**Aim of the exercise**
Your task is to filter the data below down to the lines holding "centered".

══ Source information

r²SCAN run on Rh1 Sn1 Zr1 (No. 189) finished: crystal density = 9.10 g cm⁻³, energy above the convex hull of competing phases = 13 meV atom⁻¹, E_coh per atom = 5.62 eV/atom, density of states at the Fermi level = 0.22 per eV per atom
r²SCAN run on Fe2 Si1 Ta1 (No. 225) finished: ΔEf = -0.29 eV/atom
the RPA on formation and cohesion (on PBEsol's orbitals) run on full-Heusler Li₂CaSn (remark: from white Sn) finished: RPA energy of formation ΔEf = -0.55 eV/atom
r²SCAN+rVV10 run on Be1 Rb1 S4 V1 (No. 82) finished: net magnetization = 0.00 μB per atom
r²SCAN run on Hg1 In2 K2 O5 (No. 2) finished: crystal density = 6.33 g cm⁻³, energy above the convex hull of competing phases = 5 meV atom⁻¹, E_coh per atom = 3.65 eV/atom
r²SCAN run on B3 C3 Lu1 (No. 167) finished: theoretical E_gap = 0.00 eV
r²SCAN run on K1 Li3 Te2 (No. 129) finished: ΔEf = -1.23 eV/atom
HSE run on Cl5 Hg1 Rb3 (No. 225) finished: theoretical lowest direct bandgap = 4.17 eV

Q: What does hybrid DFT (HSE06) give for Zr migration by the interstitial mechanism in zinc-blende SiGe (space group F-43m) (an ordered alloy, path: the lowest for long-range travel, charge 0) (remark: not checked against measurements)?
A: The lowest eigenvalue of the saddle-point elastic dipole tensor relative to the orientation-averaged ground state (positive for lattice expansion) is -2.4 eV, the intermediate principal value of the saddle-point elastic dipole tensor relative to the orientation-averaged ground state (positive = expansive) is 5.4 eV and the max. principal value of the migration dipole tensor, transition state minus orientational average of the ground state (> 0 for expansion) is 15.9 eV.

Task: estimate the DFT (r2SCAN) result for wurtzite-structure GaN with 33.3% of its cation sites occupied by In ((0001)-oriented film at 0% biaxial strain, single Ga32In16N48 special quasirandom structure, monodomain) (remark: not checked against measurements).
Answer: 33 component of the piezoelectric stress tensor e 0.91 C/m², 31 component of the piezoelectric stress tensor e -0.48 C/m², 15 component of the piezoelectric stress tensor e -0.34 C/m² and effective piezoelectric stress coefficient e31,f of a clamped film -0.75 C/m²

Task: estimate the DFT (r2SCAN) result for As replacing N (AsN) in beta-Si3N4 (charge state 0, at the N site coordinated by 3 Si at 1.73–1.74 Å) (remark: such values missed their lab check).
Answer: N 1s BE(defective) − BE(pristine), initial state only, 2-atom mean for the lower-valued of 2 kinds of site at 2.8 Å from the defect centre -0.25 eV, initial-state ΔE_B(N 1s) w.r.t. perfect crystal (avg. of 2 atoms at r = 2.8 Å from defect center, higher-valued of 2 site types at this r) -0.08 eV, initial-state N 1s BE shift vs. the perfect crystal (avg. of 2 atoms, 3.1 Å from defect center) 0.06 eV, initial-state N 1s BE shift vs. the perfect crystal (avg. of 3 atoms, 3.4 Å from defect center) 0.11 eV, N 1s E_B(defective) − E_B(pristine) in the initial-state picture for an atom 4.0 Å from the defect centre 0.17 eV and N 1s E_B(defective) − E_B(pristine) in the initial-state picture for an atom 4.8 Å from the defect centre 0.34 eV

Q: What does r2SCAN+SOC give for Zr5ZnSb3 (space group P63/mcm) (r2SCAN structure)?
A: The G/A (ballistic) across (0001) is 0.257 ×10¹⁵ S/m², the G/A (ballistic) across (10-10) is 0.233 ×10¹⁵ S/m², the G/A (ballistic) across (11-20) is 0.235 ×10¹⁵ S/m² and the G/A (ballistic) across (10-11) is 0.267 ×10¹⁵ S/m².

Q: What does LDA + Landauer transport give for cobalt at the Σ13 (510) symmetric tilt boundary about the [001] axis in fcc copper (Cu-site substitution, solute areal density 3.07 nm⁻²) (remark: the same calculation in r2SCAN missed its lab check on pure metals' clean boundaries; the functionals differ widely on the added resistance; what a magnetic solute adds depends strongly on the functional; may not be converged)?
A: The spin-resolved specific resistance (spin up) is 0.262 fΩ m² and the specific resistance for spin-down electrons is 1.07 fΩ m².

Q: What does ωB97M-V//ωB97X-D3(BJ) give for gaseous AlH2(NEtMe2)⁻ (anion of: (ethyldimethylamine)dihydridoaluminium)?
A: The spin multiplicity of the ground state is 1.

Task: estimate the binary-encounter-Bethe (BEB) theory on Hartree-Fock orbitals with an ωB97M-V threshold result for gaseous Ni(iPr-amd) (name: (N,N'-diisopropylacetamidinato)nickel) (remark: not checked against measurements; Hartree-Fock's electronic state may differ from DFT's).
Answer: σ_ion (total, electron impact, 8 eV) 0.203 Å², σ_ion (total, electron impact, 10 eV) 0.634 Å², σ_ion (total, electron impact, 12 eV) 1.30 Å², σ_ion (total, electron impact, 15 eV) 3.37 Å², σ_ion (total, electron impact, 20 eV) 8.85 Å² and σ_ion (total, electron impact, 30 eV) 17.3 Å²

Computed values

When TaNbMn (#74) is calculated with r²SCAN+rVV10, the formation energy from the elements is 0.05 eV atom⁻¹.
We ran MACE-MPA-0 (machine-learned potential) on nickel monoboride (#63) (uniaxial [010] strain of -4.5%, laterally clamped) and found that its energy difference ΔE with respect to the unstrained lattice is 28.93 meV/atom and its axial stress under uniaxial loading (tensile positive) is -27.63 GPa.
We ran GGA-PBEsol on Na3Ca3P2Sb (P-62m) and found that its elastic stiffness c13 is 21.62 GPa, its elastic stiffness c33 is 88.09 GPa, its elastic stiffness c44 is 30.72 GPa, its polycrystalline Poisson's ratio ν (Hill average) is 0.210, its polycrystalline longitudinal sound velocity is 5.279 km/s and its shear sound speed (polycrystalline) is 3.197 km/s.
When Ca$_4$Si$_2$Se$_7$S (#6) (ε$_{biax}$ = -0.8% in the (100) plane) is calculated with HSE, the calculated band gap is 3.33 eV.
When wurtzite indium monophosphide (#186) ([11$\bar{2}$0], [0001] shear strain component = +4.5%) is calculated with GGA-PBEsol, the energy difference ΔE with respect to the unstrained lattice is 4.252 meV/atom and the shear stress σ$_s$ is 1.197 GPa.
When α-cobalt metal (#194) (-1% [1$\bar{1}$00] uniaxial strain) is calculated with GGA-PBEsol, the softest optical mode frequency at q = 0 (negative if unstable) is 162.5 1/cm.
We ran PET-MAD-S 1.6 (machine-learned potential) on MgInGaTe$_2$S$_2$ (#1) and found that its mean atomic volume is 28.7 Å^3/atom.
We ran r²SCAN on ordered Zr$_{0.75}$Ti$_{0.25}$S$_2$ (#166) and found that its formation energy from the elements is -1.72 eV atom⁻¹.
We ran r²SCAN on Y2ZnFe3 (R-3m) (remark: doubtful) and found that its mean atomic volume is 17.3 Å^3/atom.
When TaAl2 (Pmmn) is calculated with r²SCAN, the electron-phonon mass enhancement parameter λ is 0.499 and the electron mean free path λ (300 K) is 6.972 nm.
When Ca$_4$PCl$_5$ (#12) (+1% [100] uniaxial strain) is calculated with r²SCAN, the lattice parameter a is 17.67 Å, the b lattice parameter is 4.097 Å, the lattice constant c is 7.980 Å, the density ρ is 2.211 g/cc, the mean nearest-neighbour (NN) spacing is 2.792 Å and the shortest Ca–neighbor distance in the first coordination shell is 2.728 Å.
We ran PET-MAD-S 1.6 (machine-learned potential) on K$_2$PbGeBr$_6$ (#146) (under 3 GPa pressure) (remark: doubtful) and found that its mean atomic volume is 31.4 Å^3/atom.
When Nb$_2$AgC (#166) is calculated with optB88-vdW, the mean atomic volume is 15.3 Å^3/atom.
When In$_2$GaN$_3$ (#164) is calculated with r²SCAN, the calculated direct gap E$_g$,dir is 1.066 eV.
When CsRbLi$_2$S$_2$ (#99) is calculated with r²SCAN, the calculated direct gap E$_g$,dir is 3.371 eV.
We ran optB86b-vdW on MgTaN$_2$ (#141) and found that its electronic DOS in a window of about ±0.2 eV centered on the Fermi energy is 0.216 states/eV per atom.
When LaAg$_3$In$_2$ (#65) is calculated with HISS+SOC, the mean atomic volume is 22.8 Å^3/atom.
We ran r²SCAN+D3(BJ)-ATM on MgY2ZrN4 (I-42m) (on the lattice of MgIn2ZrN4) (remark: without LO-TO splitting) and found that its highest-frequency Γ mode without LO–TO splitting is 729 1/cm.
We ran HSE on NaAg$_2$GaCl$_6$ (#146) and found that its calculated direct gap E$_g$,dir is 3.639 eV.
We ran LDA on In$_3$Ga$_3$Sb$_2$As$_4$ (#8) (remark: doubtful: it includes the strain energy of another functional's geometry) and found that its formation energy from the elements is -0.16 eV atom⁻¹.
When Ba$_6$SnS$_8$ (#225) is calculated with GGA-PBEsol, the harmonic average of the effective mass of holes over crystal directions is 0.778 m_0, the G$_{VRH}$ is 22.72 GPa, the modulus of elasticity (Hill average) is 57.99 GPa, the elastic stiffness c11 is 90.11 GPa and the elastic stiffness c12 is 19.78 GPa.
When LiAgIn$_2$Se$_3$Te (#1) is calculated with r²SCAN, the calculated band gap is 1.23 eV.
We ran GGA-PBEsol on WMo$_2$Pt (#123) and found that its elastic stiffness c13 is 250.7 GPa, its elastic stiffness c33 is 392.5 GPa, its elastic stiffness c44 is 192.9 GPa, its polycrystalline Poisson's ratio ν (Hill average) is 0.311, its polycrystalline longitudinal sound velocity is 5.517 km/s and its shear sound speed (polycrystalline) is 2.891 km/s.
We ran PBEsol+SOC on CuAl$_7$ (#225) (cell parameters taken from AgAl$_7$) (remark: doubtful) and found that its electronic DOS in a window of about ±0.2 eV centered on the Fermi energy is 0.328 states/eV per atom.
We ran r²SCAN on Nb$_6$As$_5$P (#189) and found that its density ρ is 7.686 g/cc, its mean nearest-neighbour (NN) spacing is 2.595 Å, its lattice parameter a is 5.914 Å, its lattice constant c is 6.870 Å and its average distance from the Nb site to its 6 nearest neighbors is 2.615 Å.
When CuS (P63mc) is calculated with r²SCAN, the mean atomic volume is 17.2 Å^3/atom. As measured, CuS (P63/mmc) has a volume of 17.01 Å³/atom (diffraction).
We ran r²SCAN on CaPdN (#123) and found that its formation energy from the elements is -0.63 eV atom⁻¹.
We ran LDA on Zn2Pb3S3Se2 (R-3m) (remark: doubtful: it includes the strain energy of another functional's geometry) and found that its formation energy from the elements is -0.50 eV atom⁻¹.
We ran r²SCAN on Ga$_3$AlBP$_5$ (#160) (-0.75% [11$\bar{2}$0] uniaxial strain) and found that its mean atomic volume is 18.6 Å^3/atom.
When CoNi$_2$Ga (#123) (uniaxial [001] strain of -3%, laterally clamped) is calculated with PBEsol+DMFT, the largest local d moment surviving at long times in the paramagnet is 1.136 μ_B, the highest instantaneous on-site magnetic moment of the d electrons is 1.654 μ_B and the quasiparticle mass enhancement 1/Z is 2.959.
When boron nitride (#42) ([001], [100] shear strain component = +2.25%) is calculated with B3LYP, the calculated band gap is 5.10 eV. Experimentally, unstrained BN (h-BN, P63/mmc) has a band gap of 6.1 eV.
We ran HSE on Ti$_2$MoCu (#225) (remark: doubtful: it includes the strain energy of another functional's geometry) and found that its formation energy from the elements is -0.05 eV atom⁻¹.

════

**Response to this task**
We ran optB86b-vdW on MgTaN$_2$ (#141) and found that its electronic DOS in a window of about ±0.2 eV centered on the Fermi energy is 0.216 states/eV per atom.
We ran PBEsol+SOC on CuAl$_7$ (#225) (cell parameters taken from AgAl$_7$) (remark: doubtful) and found that its electronic DOS in a window of about ±0.2 eV centered on the Fermi energy is 0.328 states/eV per atom.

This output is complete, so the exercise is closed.